Florida Man Pleads Not Guilty In Bitcoin Case Linked To Massive Bank Hack

Pinellas County Sheriff's Office booking photo shows Anthony Murgio, who is one of five defendants charged on July 21, 2015 in a case linked to the big hacking at JPMorgan Chase in this image released on August 4, 2015.

Handout / Reuters


A Florida man with alleged ties to a massive U.S. bank hacking scheme pleaded not guilty Tuesday in Manhattan federal court to criminal charges in a separate case involving an illegal Bitcoin exchange allegedly used by crooks to convert illicit digital funds to cash.

Anthony Murgio, 31, was charged on seven counts for his connection to Coin.mx, an unlicensed currency transfer operation that allegedly allowed criminals to cash in Bitcoins paid by people to get malware removed from their computers. The charges against him range from conspiracy to commit wire fraud and money laundering to bribing an official from a financial institution.

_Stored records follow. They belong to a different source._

Si 1.522 1.25 6.423
Si 5.995 3.208 6.392
Si 2.011 4.146 6.449
Si 4.64 0.647 6.554
Si 10.241 6.297 6.715
O 1.077 5.396 6.903
Si 8.636 4.002 7.017
O 4.352 5.691 7.542
O 9.753 3.099 7.758
O 2.792 3.655 7.803
O 3.855 8.33 7.841
O 5.402 3.393 7.916
O 1.316 8.785 7.946
O 1.115 1.322 7.968
O 5.012 0.699 8.138
O 9.558 6.74 8.134
O 7.817 4.798 8.173
Si 4.153 4.334 8.401
Si 10.461 2.067 8.776
O 9.399 0.723 8.879
Si 2.661 8.774 8.864
Si 8.626 5.834 9.103
O 3.042 10.211 9.544
Si 4.486 0.513 9.664
O 3.922 5.061 9.864
O 2.543 7.525 9.926
O 9.716 5.027 10.023
O 7.502 6.412 10.127
O 4.574 2.004 10.342
Si 9.862 0.431 10.399
O 0.18 1.936 10.418
Si 3.633 6.518 10.641
O 5.351 10.059 10.642
O 4.972 7.474 10.727
O 6.459 4.006 10.757
O 0.297 9.652 10.85
O 8.529 0.228 11.302
Si 7.036 5.398 11.345
Si 5.431 2.874 11.461
Si 9.958 5.52 11.542
O 0.088 6.996 11.497
Si 5.29 8.783 11.643
Si 0.278 8.511 12.049
O 8.454 5.392 12.233
O 3.237 6.169 12.162
O 6.846 8.708 12.194
O 6.432 1.942 12.285
O 0.338 4.478 12.366
Si 8.114 9.659 12.433
O 4.428 3.61 12.454
O 6.04 5.816 12.55
O 9.37 8.752 12.86
O 4.326 8.91 12.933
O 1.472 8.677 13.077
Al 4.27 5.167 13.158
O 9.092 2.636 13.49
Al 7.51 1.911 13.577
O 7.851 0.121 13.73
Si 10.354 3.632 13.653
O 1.187 2.71 13.958
Al 2.949 8.654 13.967
O 3.665 1.898 14.636
O 3.044 4.561 14.643
Bi 7.1 6.026 14.556
O 5.023 5.871 14.707
Si 2.548 3.018 14.84
O 10.046 4.658 14.887
O 6.693 1.738 15.167
O 2.687 9.944 15.287
O 2.919 7.463 15.384
Bi 0.199 0.792 15.503
Al 4.039 0.58 15.701
Hf 7.265 10.31 15.658
O 7.297 4.166 15.84
O 7.161 8.071 15.848
O 5.317 9.812 15.762
Al 3.643 5.879 15.853
O 9.172 9.668 16.029
O 1.926 2.771 16.354
O 9.59 2.255 16.454
Hf 9.297 4.18 16.664
Hf 2.055 8.682 16.918
Hf 6.543 2.674 17.058
O 0.3 7.356 17.089
O 4.554 1.462 17.195
Hf 5.455 8.229 17.174
O 2.748 5.317 17.29
O 4.901 6.333 17.254
Hf 8.864 8.054 17.255
O 1.064 10.469 17.281
O 7.381 0.843 17.443
O 8.316 6.065 17.441
Al 1.869 3.852 17.699
O 3.76 8.965 17.793
O 0.317 4.614 18.026
O 7.998 3.538 18.29
O 6.951 8.764 18.352
O 5.368 3.591 18.493
O 9.364 9.156 18.834
O 2.922 3.464 19.048
Hf 4.174 5.225 18.971
Hf 0.742 6.495 18.966
O 1.438 8.471 18.97
Hf 4.135 1.802 19.106
Hf 7.713 5.251 19.242
Hf 0.65 10.291 19.292
Hf 7.741 10.472 19.264
O 2.409 0.892 19.657
O 5.966 1.039 19.725
O 9.469 0.964 19.728
O 5.966 6.091 19.679
O 2.539 6.184 19.747
O 9.4 6.316 19.758
O 0.71 4.95 21.376
O 4.207 4.948 21.377
O 7.706 4.949 21.375
O 0.708 10.2 21.374
O 4.207 10.198 21.375
O 7.708 10.199 21.373
O 0.71 2.227 21.569
O 4.209 2.226 21.57
O 7.708 2.225 21.568
O 0.709 7.476 21.569
O 4.208 7.474 21.572
O 7.709 7.475 21.568
Hf 2.458 1.113 21.859
Hf 5.958 1.113 21.858
Hf 9.459 1.113 21.857
Hf 2.458 6.362 21.861
Hf 5.958 6.362 21.86
Hf 9.459 6.362 21.86
Hf 0.709 3.698 22.958
Hf 4.209 3.697 22.96
Hf 7.709 3.697 22.959
Hf 0.709 8.949 22.959
Hf 4.21 8.948 22.96
Hf 7.709 8.948 22.956
O 2.456 4.993 23.335
O 5.958 4.994 23.335
O 9.458 4.991 23.332
O 2.456 10.243 23.333
O 5.959 10.243 23.332
O 9.457 10.242 23.33
O 2.459 2.55 23.383
O 5.959 2.552 23.383
O 9.458 2.55 23.382
O 2.458 7.801 23.385
O 5.96 7.803 23.382
O 9.459 7.801 23.384

Relaxed structures from a DFT study of Si substituting for Co at the coincidence interface of B20 CoSi(001) with two sheets of graphene

They can include metastable forms and reference structures, such as a clean host or a free molecule. Learned potentials proposed many of the starting structures, and made any amorphous part.

A periodic cell (C60Co47Si49), relaxed in r2SCAN+rVV10 with the first 46 atoms held:
156
Lattice="8.7486 0 0 0 8.7486 0 1.9064 1.4703 21.3063" pbc="T T T"
C 3.593 1.201 15.536
C 2.238 1.596 15.544
C 1.842 2.95 15.548
C 3.99 8.596 15.549
C 5.925 1.786 15.564
C 4.571 2.179 15.555
C 8.259 2.369 15.584
C 6.903 2.764 15.576
C 9.238 3.348 15.565
C 4.177 3.535 15.566
C 2.821 3.928 15.556
C 6.508 4.119 15.555
C 5.155 4.514 15.559
C 8.843 4.702 15.559
C 7.488 5.097 15.554
C 2.426 5.284 15.564
C 9.821 5.679 15.573
C 4.761 5.868 15.554
C 3.407 6.262 15.568
C 7.092 6.451 15.572
C 5.738 6.847 15.556
C 9.427 7.034 15.595
C 8.072 7.43 15.605
C 3.01 7.617 15.573
C 1.655 8.012 15.579
C 5.343 8.201 15.555
C 7.677 8.786 15.586
C 6.32 9.18 15.57
C 10.008 9.366 15.568
C 8.655 9.762 15.577
Co 3.533 2.921 18.769
Co 7.903 2.899 18.754
Si 2.714 5.113 18.761
Si 7.092 5.099 18.757
Co 3.523 7.294 18.759
Co 7.903 7.28 18.751
Si 2.715 9.491 18.763
Si 7.088 9.472 18.757
Si 5.713 2.848 19.347
Si 10.085 2.848 19.347
Si 5.711 7.226 19.334
Si 10.083 7.224 19.342
Co 4.876 5.074 19.565
Co 9.248 5.068 19.566
Co 4.873 9.445 19.571
Co 9.249 9.444 19.57
Co 3.857 0.491 0.413
Co 8.231 0.492 0.414
Si 2.978 2.718 0.361
Si 7.352 2.717 0.363
Co 3.858 4.865 0.413
Co 8.231 4.864 0.412
Si 2.979 7.091 0.362
Si 7.352 7.091 0.363
Co 1.657 1.401 1.7
Co 6.031 1.401 1.698
Si 0.791 3.546 1.744
Si 5.166 3.546 1.744
Co 1.658 5.776 1.695
Co 6.032 5.774 1.697
Si 0.793 7.922 1.742
Si 5.165 7.92 1.742
Si 3.799 1.359 2.549
Si 8.174 5.729 2.547
Si 8.174 1.36 2.551
Co 2.932 3.589 2.595
Co 7.305 3.593 2.599
Si 3.797 5.732 2.551
Co 2.931 7.967 2.601
Co 7.304 7.97 2.597
Si 1.607 0.529 3.933
Si 5.988 0.544 3.925
Co 0.745 2.677 3.879
Co 5.116 2.683 3.881
Si 1.615 4.911 3.917
Si 5.988 4.916 3.927
Co 0.74 7.049 3.868
Co 5.111 7.055 3.874
Si 2.972 2.724 4.729
Si 7.359 2.736 4.738
Si 2.975 7.106 4.747
Si 7.348 7.1 4.718
Co 3.841 0.5 4.779
Co 8.22 0.495 4.776
Co 3.845 4.872 4.782
Co 8.228 4.873 4.785
Co 1.661 1.394 6.068
Co 6.056 1.424 6.056
Si 0.785 3.55 6.126
Si 5.185 3.576 6.123
Co 1.648 5.783 6.051
Co 6.049 5.795 6.054
Si 5.157 7.943 6.097
Si 0.763 7.891 6.155
Si 8.185 1.346 6.931
Si 3.825 1.373 6.907
Co 2.942 3.572 6.906
Co 7.318 3.626 6.947
Si 3.764 5.749 6.922
Si 8.231 5.824 6.929
Co 7.289 7.961 6.906
Co 2.899 7.968 6.974
Co 0.752 2.683 8.245
Co 5.199 2.689 8.235
Co 5.117 7.062 8.18
Si 1.666 4.836 8.392
Si 1.693 0.612 8.459
Si 6.028 4.901 8.452
Si 6.059 9.295 8.454
Si 3.033 2.679 9.042
Si 7.393 2.666 9.049
Co 3.825 4.857 8.999
Co 8.306 5.055 9.002
Si 7.169 7.043 9.018
Co 8.29 9.075 9.001
Co 3.867 9.269 8.984
Si 3.084 7.076 9.145
Si 9.459 7.119 9.471
C 3.51 1.071 12.279
C 7.198 1.26 12.332
C 5.845 1.655 12.284
C 9.531 1.843 12.33
C 8.177 2.238 12.332
C 3.115 2.426 12.272
C 1.76 2.822 12.291
C 5.449 3.008 12.268
C 4.095 3.403 12.254
C 7.781 3.592 12.315
C 6.426 3.987 12.294
C 1.365 4.176 12.304
C 8.759 4.571 12.329
C 3.699 4.759 12.257
C 2.344 5.154 12.303
C 6.032 5.341 12.301
C 4.679 5.738 12.284
C 7.009 6.32 12.344
C 4.283 7.091 12.316
C 2.929 7.486 12.348
C 6.615 7.675 12.336
C 5.261 8.07 12.305
C 2.532 8.841 12.335
C 4.866 9.423 12.273
C 8.363 5.924 12.368
C 1.951 6.507 12.362
C 9.342 6.904 12.385
C 8.947 8.262 12.395
C 7.593 8.655 12.366
C 1.178 9.239 12.362
Si 3.525 2.021 20.861
Si 7.898 2.016 20.858
Co 2.643 4.163 20.852
Co 7.018 4.158 20.851
Si 3.525 6.396 20.856
Si 7.898 6.391 20.854
Co 2.642 8.536 20.851
Co 7.018 8.53 20.85

A periodic cell (C60Co47Si49), relaxed in r2SCAN+rVV10 with the first 46 atoms held:
156
Lattice="8.7486 0 0 0 8.7486 0 1.9064 1.4703 21.3063" pbc="T T T"
C 3.593 1.201 15.536
C 2.238 1.596 15.544
C 1.842 2.95 15.548
C 3.99 8.596 15.549
C 5.925 1.786 15.564
C 4.571 2.179 15.555
C 8.259 2.369 15.584
C 6.903 2.764 15.576
C 9.238 3.348 15.565
C 4.177 3.535 15.566
C 2.821 3.928 15.556
C 6.508 4.119 15.555
C 5.155 4.514 15.559
C 8.843 4.702 15.559
C 7.488 5.097 15.554
C 2.426 5.284 15.564
C 9.821 5.679 15.573
C 4.761 5.868 15.554
C 3.407 6.262 15.568
C 7.092 6.451 15.572
C 5.738 6.847 15.556
C 9.427 7.034 15.595
C 8.072 7.43 15.605
C 3.01 7.617 15.573
C 1.655 8.012 15.579
C 5.343 8.201 15.555
C 7.677 8.786 15.586
C 6.32 9.18 15.57
C 10.008 9.366 15.568
C 8.655 9.762 15.577
Co 3.533 2.921 18.769
Co 7.903 2.899 18.754
Si 2.714 5.113 18.761
Si 7.092 5.099 18.757
Co 3.523 7.294 18.759
Co 7.903 7.28 18.751
Si 2.715 9.491 18.763
Si 7.088 9.472 18.757
Si 5.713 2.848 19.347
Si 10.085 2.848 19.347
Si 5.711 7.226 19.334
Si 10.083 7.224 19.342
Co 4.876 5.074 19.565
Co 9.248 5.068 19.566
Co 4.873 9.445 19.571
Co 9.249 9.444 19.57
Co 3.858 0.49 0.413
Co 8.232 0.49 0.415
Si 2.979 2.718 0.361
Si 7.353 2.718 0.363
Co 3.858 4.866 0.413
Co 8.232 4.865 0.413
Si 2.979 7.091 0.363
Si 7.352 7.09 0.363
Co 1.659 1.401 1.699
Co 6.033 1.4 1.695
Si 0.792 3.548 1.744
Si 5.168 3.546 1.741
Co 1.658 5.776 1.7
Co 6.032 5.773 1.698
Si 0.794 7.921 1.746
Si 5.166 7.918 1.744
Si 3.801 1.355 2.548
Si 8.175 5.733 2.55
Si 8.172 1.357 2.553
Co 2.931 3.595 2.598
Co 7.306 3.593 2.602
Si 3.802 5.734 2.551
Co 2.932 7.966 2.6
Co 7.307 7.962 2.596
Si 1.616 0.541 3.928
Si 5.99 0.536 3.916
Co 0.739 2.681 3.876
Co 5.115 2.674 3.868
Si 1.616 4.918 3.927
Si 5.983 4.903 3.934
Co 5.12 7.05 3.88
Co 0.744 7.056 3.882
Si 2.977 2.726 4.72
Si 7.351 2.731 4.747
Si 2.987 7.11 4.74
Si 7.348 7.096 4.729
Co 3.855 0.499 4.787
Co 8.221 0.496 4.781
Co 3.847 4.87 4.779
Co 8.217 4.873 4.78
Co 6.024 1.408 6.048
Co 1.679 1.42 6.055
Si 0.786 3.568 6.1
Co 1.686 5.797 6.06
Co 6.036 5.767 6.071
Si 0.814 7.95 6.123
Si 5.161 7.923 6.126
Si 5.14 3.516 6.154
Si 8.14 1.374 6.915
Si 3.86 1.451 6.933
Co 2.92 3.59 6.912
Si 3.813 5.72 6.939
Si 8.202 5.744 6.908
Co 7.317 7.941 6.903
Co 2.949 8.002 6.95
Co 7.273 3.591 6.978
Co 0.745 2.684 8.181
Co 0.828 7.062 8.235
Co 5.126 7.059 8.249
Si 6.038 9.214 8.381
Si 1.69 4.921 8.462
Si 6.069 4.987 8.465
Si 1.66 9.275 8.454
Co 3.933 0.692 9.014
Si 2.799 2.675 9.02
Co 3.919 4.709 9.025
Co 8.245 4.887 8.985
Si 7.408 7.046 9.036
Co 8.203 9.221 8.976
Si 7.463 2.689 9.145
Si 3.018 7.051 9.058
Si 5.097 2.747 9.481
C 3.438 1.027 12.332
C 7.125 1.215 12.328
C 9.458 1.8 12.302
C 8.104 2.195 12.321
C 1.688 2.779 12.309
C 7.708 3.55 12.317
C 6.355 3.947 12.347
C 1.293 4.133 12.29
C 8.688 4.529 12.278
C 3.624 4.715 12.324
C 2.27 5.111 12.298
C 5.959 5.298 12.321
C 4.605 5.694 12.314
C 8.292 5.883 12.277
C 6.937 6.277 12.296
C 1.875 6.465 12.285
C 9.271 6.861 12.276
C 4.21 7.047 12.313
C 2.855 7.443 12.3
C 6.542 7.63 12.3
C 5.187 8.025 12.315
C 8.876 8.215 12.28
C 7.521 8.61 12.296
C 2.459 8.798 12.304
C 1.106 9.194 12.292
C 4.793 9.378 12.332
C 5.772 1.608 12.352
C 3.042 2.382 12.35
C 5.375 2.965 12.36
C 4.018 3.361 12.369
Co 7.019 4.158 20.85
Si 3.525 2.02 20.861
Si 7.898 2.016 20.856
Co 2.644 4.163 20.853
Si 3.526 6.396 20.858
Si 7.899 6.391 20.854
Co 2.642 8.536 20.852
Co 7.018 8.53 20.85

A periodic cell (C60Co47Si49), relaxed in r2SCAN+rVV10 with the first 46 atoms held:
156
Lattice="8.7486 0 0 0 8.7486 0 1.9064 1.4703 21.3063" pbc="T T T"
C 3.593 1.201 15.536
C 2.238 1.596 15.544
C 1.842 2.95 15.548
C 3.99 8.596 15.549
C 5.925 1.786 15.564
C 4.571 2.179 15.555
C 8.259 2.369 15.584
C 6.903 2.764 15.576
C 9.238 3.348 15.565
C 4.177 3.535 15.566
C 2.821 3.928 15.556
C 6.508 4.119 15.555
C 5.155 4.514 15.559
C 8.843 4.702 15.559
C 7.488 5.097 15.554
C 2.426 5.284 15.564
C 9.821 5.679 15.573
C 4.761 5.868 15.554
C 3.407 6.262 15.568
C 7.092 6.451 15.572
C 5.738 6.847 15.556
C 9.427 7.034 15.595
C 8.072 7.43 15.605
C 3.01 7.617 15.573
C 1.655 8.012 15.579
C 5.343 8.201 15.555
C 7.677 8.786 15.586
C 6.32 9.18 15.57
C 10.008 9.366 15.568
C 8.655 9.762 15.577
Co 3.533 2.921 18.769
Co 7.903 2.899 18.754
Si 2.714 5.113 18.761
Si 7.092 5.099 18.757
Co 3.523 7.294 18.759
Co 7.903 7.28 18.751
Si 2.715 9.491 18.763
Si 7.088 9.472 18.757
Si 5.713 2.848 19.347
Si 10.085 2.848 19.347
Si 5.711 7.226 19.334
Si 10.083 7.224 19.342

Murgio was previously believed to be the chief proprietor behind Coin.mx. However, in an indictment unsealed earlier this month the government claims that an Israeli associate of Murgio’s, Gery Shalon is the true owner of Coin.mx. Shalon is the alleged mastermind of the massive U.S. bank hack that compromised the online information of 100 million customers at financial services companies — including 83 million alone from big bank JP Morgan. The attack resulted in one of the largest thefts of customer data in U.S. financial history.

Shalon is one of three men charged in the bank hacking scheme that may have yielded the group hundreds of millions in illicit profits. Another man charged in the conspiracy, Joshua Samuel Aaron, was a former college classmate of Murgio’s at Florida State University.


The hacking case was unsealed in Manhattan’s federal court last week after months of speculation and unsubstantiated rumors that it might have been perpetrated by Russian hackers operating on behalf of the government.

Investigators claim that Shalon, Aaron, and third co-conspirator, Ziv Orenstein, reaped hundreds of millions of dollars in illicit profits, some of it hidden in Swiss bank accounts. U.S. Attorney Preet Bharara said the alleged crimes “showcase a brave new world of hacking for profit” and called it “hacking as a business model.”

Supposed ringleader Shalon was arrested in July along with Ziv Orenstein in Israel and both men are awaiting extradition. Aaron is still at large and believed by authorities to be hiding out in Eastern Europe. The F.B.I. recently posted a Most Wanted alert for Aaron on its website.

It is unclear how Murgio and Aaron, also an American originally from Maryland, came to know Orenstein and Shalon.

After his arrest, search warrants were executed at Murgio’s house and his computer files for seized. At the arraignment Tuesday, lead prosecutor Eun Young Choi remarked that the government requested that defense provide two terabyte hard drives to them to turn over all the discovery materials, which Choi called “quite voluminous.”

A trial date in the Bitcoin case was set for Oct. 31, 2016.